Pressed further, he confirmed that the training instructors had already been released. He further said it was not the business of the recruits to know why the instructors had been released and the recruits were only given information on a need to know basis. He however, could not say how the training was being conducted in the absence of the instructors who had already been allowed to go.
“Like I have said before, I have been informed that there are no challenges at the PTC. But I can tell you that the entire police service does not have uniforms. Even those already in service do not have uniforms but that has not stopped any police officer from executing their duties.
“So, it cannot be true that the recruits are still there because of the lack of uniforms. Their training will last for a year and they will graduate when that time comes,” he said. This is despite the fact that the training instructors have already been released.
Last month the Public Accounts Committee (PAC) was told that the LMPS was stuck with uniforms worth at least M3, 4 million that cannot be used because their sizes were too small.
The uniforms were supplied by a company that was awarded the contract through a controversial selective tendering process marred by allegations of corruption and violations of procurement regulations.
The PAC was further told, by one Lance Sergeant ‘Mathebe Motseki, that she was forced to process payments for goods and services that were never delivered to the police force.
Among others payments, Lance Sergeant Motseki said she was ordered to pay for six oxen which had not been delivered.

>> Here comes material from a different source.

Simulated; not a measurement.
{"formula": "GaV4S8", "space_group": "F-43m", "property": "the band gap in LAK, TASK, mTASK or HLE17, semilocal stand-ins for a hybrid", "method": {"name": "a meta-GGA made for gaps, starting from the crystal as relaxed in r²SCAN", "program": "VASP 6.6.1", "settings": {"functional": "HLE17"}, "run_in": "HLE17", "in_general": "Each meta-GGA is self-consistent on the ground state's structure and magnetic order, without spin–orbit coupling. Against measured gaps, our mean signed errors for s–p semiconductors and for insulators over 4.5 eV were: TASK +0.1 and −0.5 eV, mTASK +0.4 and +0.5, LAK −0.2 and −2.4, HLE17 −0.3 and −1.7, and r²SCAN −0.6 and −2.5. All were low for oxides with empty d shells, and TASK averaged −0.7 in oxides and fluorides. VASP gives the levels, and our own scripts find the band edges. Any check in GPAW calls Libxc through a wrapper of our own for LAK and HLE17, and makes some of its PAW files afresh.", "caveats": ["The ground state's runs didn't search the filling of the open d or f shell, so a state of lower energy, perhaps with a gap, may have been missed.", "HLE17's authors scaled its exchange and correlation empirically, partly to match semiconductors' measured band gaps, and this crystal may have been among those used."]}, "values": {"band_gap_in_HLE17_in_eV": 0, "excess_of_the_least_direct_gap_over_the_band_gap_in_HLE17_in_eV": null}, "structure": {"cell": {"a": 9.703}, "sites": [["Ga", "4a", 0, 0, 0], ["V", "16e", 0.3938, 0.3938, 0.3938], ["S", "16e", 0.1357, 0.1357, 0.1357], ["S", "16e", 0.6284, 0.6284, 0.6284]], "relaxed_in": "r²SCAN", "starting_structure": "a measured one from the Crystallography Open Database"}, "notes_on_the_results": {"notes": ["Band gap in HLE17, by VASP, on the structure and in the magnetic order that r²SCAN gave: none, as the valence and conduction bands overlap, by at least 0.04 eV. It is a half-metal, with a gap of 1.14 eV in the minority spin. It keeps the ground state's symmetry and order of moments, so a gapped state with the orbitals or the charges ordered otherwise would be missed.", "Band gap in r²SCAN itself, by our DFT code in the ground state: none, as the valence and conduction bands overlap, by at least 0.31 eV.", "Moments within atomic spheres in HLE17: V 1.80 μB (r²SCAN has 1.15), S 0.16 μB (r²SCAN has 0.07)."]}, "run_times": {"this_calculation": ["VASP, HLE17 ground state and band-edge search, including its r²SCAN start (13 atoms, 5×5×5 k-mesh, spin-polarised): 18 min on 16 vCPUs (Intel Xeon)."]}}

The oxen were supposed to be slaughtered to provide meat for the police recruits and for their pass out ceremony. She said she was victimised to refusing to process the payments.
Lance Sergeant Motseki, who worked at the accounts office of the Police Training College (PTC) in Maseru, said hers became a living hell in the police office after she resisted the corrupt practices of her superiors.

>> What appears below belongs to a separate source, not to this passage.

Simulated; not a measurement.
{"formula": "La2O2(O2)", "space_group": "C2/m", "property": "effective masses", "method": {"name": "r²SCAN without spin–orbit coupling or phonons, as the bare bands' conductivity masses, averaged over each edge's carriers at 300 K", "program": "The DFT code and BoltzTraP2 26.3.1"}, "notes": ["A carrier's mass is the harmonic mean over directions.", "The distance to the next band is the least at one k-point, among the states within 0.1 eV of the edge.", "Coordinates of k are in the reciprocal axes of the conventional cell.", "The remaining notes are on the crystal's structure and ground state.", "The gap in r²SCAN is typically 20 to 30% too narrow, by our tests."], "caution": "Some of these results are doubtful; see the notes after them.", "structure": {"cell": {"a": 6.811, "b": 4.126, "c": 6.683, "beta": 97.82}, "sites": [["La", "4i", 0.2008, 0, 0.2312], ["O", "4i", 0.1532, 0, 0.8614], ["O", "4i", 0.4271, 0, 0.5729]], "relaxed_in": "r²SCAN", "starting_structure": "a calculated one from the Open Quantum Materials Database"}, "values": {"electron_mass_mₑ": 1.5, "electron_masses_by_direction_mₑ": {"at 40° from a": 0.98, "along b": 1.1, "at 40° from the normal to the ab plane": 8.9}, "electron_density_of_states_mass_mₑ": 2.9, "effective_density_of_conduction_states_at_300_K_per_cm3": 1.3e+20, "conduction_bottom_at": "near k = (0.15, 0, −0.35)", "distance_to_the_next_conduction_band_eV": 0.53, "hole_mass_mₑ": 3.4, "hole_masses_by_direction_mₑ": {"at 36° from a": 2.5, "along b": 2.6, "at 36° from the normal to the ab plane": 9.7}, "hole_density_of_states_mass_mₑ": 5.8, "effective_density_of_valence_states_at_300_K_per_cm3": 3.5e+20, "valence_top_at": "near k = (0.67, 0, 0.33)", "distance_to_the_next_valence_band_eV": 0.06}, "ground_state": {"method": "r²SCAN", "program": "dft", "energy_above_hull_meV_per_atom": 0, "magnetic_order": "none"}, "notes_on_the_results": {"notes": ["HSE06 puts the conduction bottom near k = (1, 0.33, −0.5), so the electrons' masses may differ from these."], "on_the_method": {"known_error": "We have no test on bands as narrow as its holes', whose masses depend strongly on the functional, and whose real carriers often hop as small polarons, while in our tests the electrons' masses of 12 semiconductors were 8% off HSE06's."}}, "run_times": {"this_property": ["r²SCAN single point with band energies, 6 runs (6 atoms, 108 k-points): from 2 s (bands at 2 k-points) to 19 s (bands at 295 k-points) on 4 vCPUs, summing to 55 s.", "BoltzTraP2, band interpolation and Boltzmann transport (6 atoms, 4 bands, 667 irreducible k-points): 11 s on 4 vCPUs (AMD EPYC).", "Together these used 4.4 vCPU-minutes."]}}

She told the PAC that her troubles in the police service started as far back as 2011 following the deployment of former deputy commissioner of police, Mahlape Morai as the director at PTC.
Dr Morai has since resigned from the police service and is now chairperson of the Police Complaints Authority (PCA).

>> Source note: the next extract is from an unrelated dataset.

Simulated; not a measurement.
{"formula": "YB6", "space_group": "Pm-3m", "property": "a first look at the mean thermal expansion and, from orthorhombic up, each axis's", "method": {"name": "quasi-harmonic phonons in a learned potential, starting from the crystal as relaxed in r²SCAN", "program": "the learned potential PET-OMAD", "settings": {"potential": "PET-OMAD"}, "in_general": "The potential, not DFT, relaxes the crystal, whose phonons are calculated with it pulled and pushed. Grüneisen's relation gives the expansion, at the volume of 0 K. A potential's phonons can change erratically with strain. Which axis expands most is often wrong. The potential gives the forces and stresses. Our own scripts relax the crystal and take its compliance and force constants by finite differences, phonopy interpolates those, and the scripts sum over the modes."}, "caution": "Some of these results are doubtful; see the notes after them.", "values": {"mean_linear_thermal_expansion_at_300_K_by_a_learned_potential_in_10⁻⁶/K": null, "mean_linear_thermal_expansion_from_300_to_1000_K_by_a_learned_potential_in_10⁻⁶/K": null, "mean_Grüneisen_parameter_at_300_K_by_a_learned_potential": null, "thermal_pressure_coefficient_at_300_K_by_a_learned_potential_in_MPa/K": null, "Reuss_bulk_modulus_at_300_K_by_a_learned_potential_in_GPa": null, "heat_capacity_at_constant_pressure_at_300_K_by_a_learned_potential_in_J/(K·mol_of_atoms)": null, "thermal_expansion_along_a_at_300_K_by_a_learned_potential_in_10⁻⁶/K": null, "thermal_expansion_along_b_at_300_K_by_a_learned_potential_in_10⁻⁶/K": null, "thermal_expansion_along_c_at_300_K_by_a_learned_potential_in_10⁻⁶/K": null}, "structure": {"cell": {"a": 4.089}, "sites": [["Y", "1a", 0, 0, 0], ["B", "6f", 0.1989, 0.5, 0.5]], "relaxed_in": "r²SCAN", "starting_structure": "a calculated one from the Materials Project"}, "notes_on_the_results": {"notes": ["Thermal expansion, quasi-harmonic to first order, in the learned potential PET-OMAD, which learned PBEsol: not settled, since on a structure that the potential relaxed and DFT didn't, the crystal's phonons, averaged over its pulls and pushes, have an imaginary mode of 221i cm⁻¹ at q = (0.46, 0.46, 0.46), which has 100% of its kinetic energy on B. It may be unstable, or turn so under a slight strain, but a potential can also invent such a mode. Here q is in the reciprocal axes of the conventional cell."]}, "run_times": {"this_calculation": ["The learned potential PET-OMAD, relaxation (7 atoms): 4 s on 4 vCPUs (AMD EPYC).", "The learned potential PET-OMAD, relaxation, and quasi-harmonic phonons in supercells (7-atom unit cell): 35 s on 4 vCPUs (AMD EPYC).", "Together these used 2.6 vCPU-minutes."]}}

Lance Sergeant Motseki accused Dr Morai, former Police Commissioner, Kizito Mhlakaza and former Assistant Commissioner of Police (ACP), Tšeliso Moerane, (who was then the PTC administrator) of victimising her for refusing to pay process payments for questionable orders for the supply of goods and services. Mr Mhlakaza has since retired from the police service.
Lance Sergeant Motseki said she and her co-worker, only identified as Makhetha, were arm-twisted into making payments for goods which were not delivered. She said that there were times when her superiors presented her with delivery notes even though the goods were not delivered.
“One of my tasks was to double-check the delivery of the supplied goods at the store before we processed payments,” Lance Sergeant Motseki said.
“Sometimes the delivery note would be produced even though the goods were not delivered. For example, there was once a delivery note for overalls for the goods which were not there. I notified Mme Makhetha that the goods had not been delivered even though there were delivery notes. She checked and found that the goods had not been delivered. We were nonetheless asked to process the payments for the overalls order,” Lance Sergeant Motseki said.
She said she and her then co-workers, one senior accountant Ms Qacha and accountant Retšelisitsoe Kapa, were further surprised when a second delivery note for six more oxen was presented. She said there was no proof that those other oxen were indeed delivered and as a result she advised the two co-workers not to process their payments.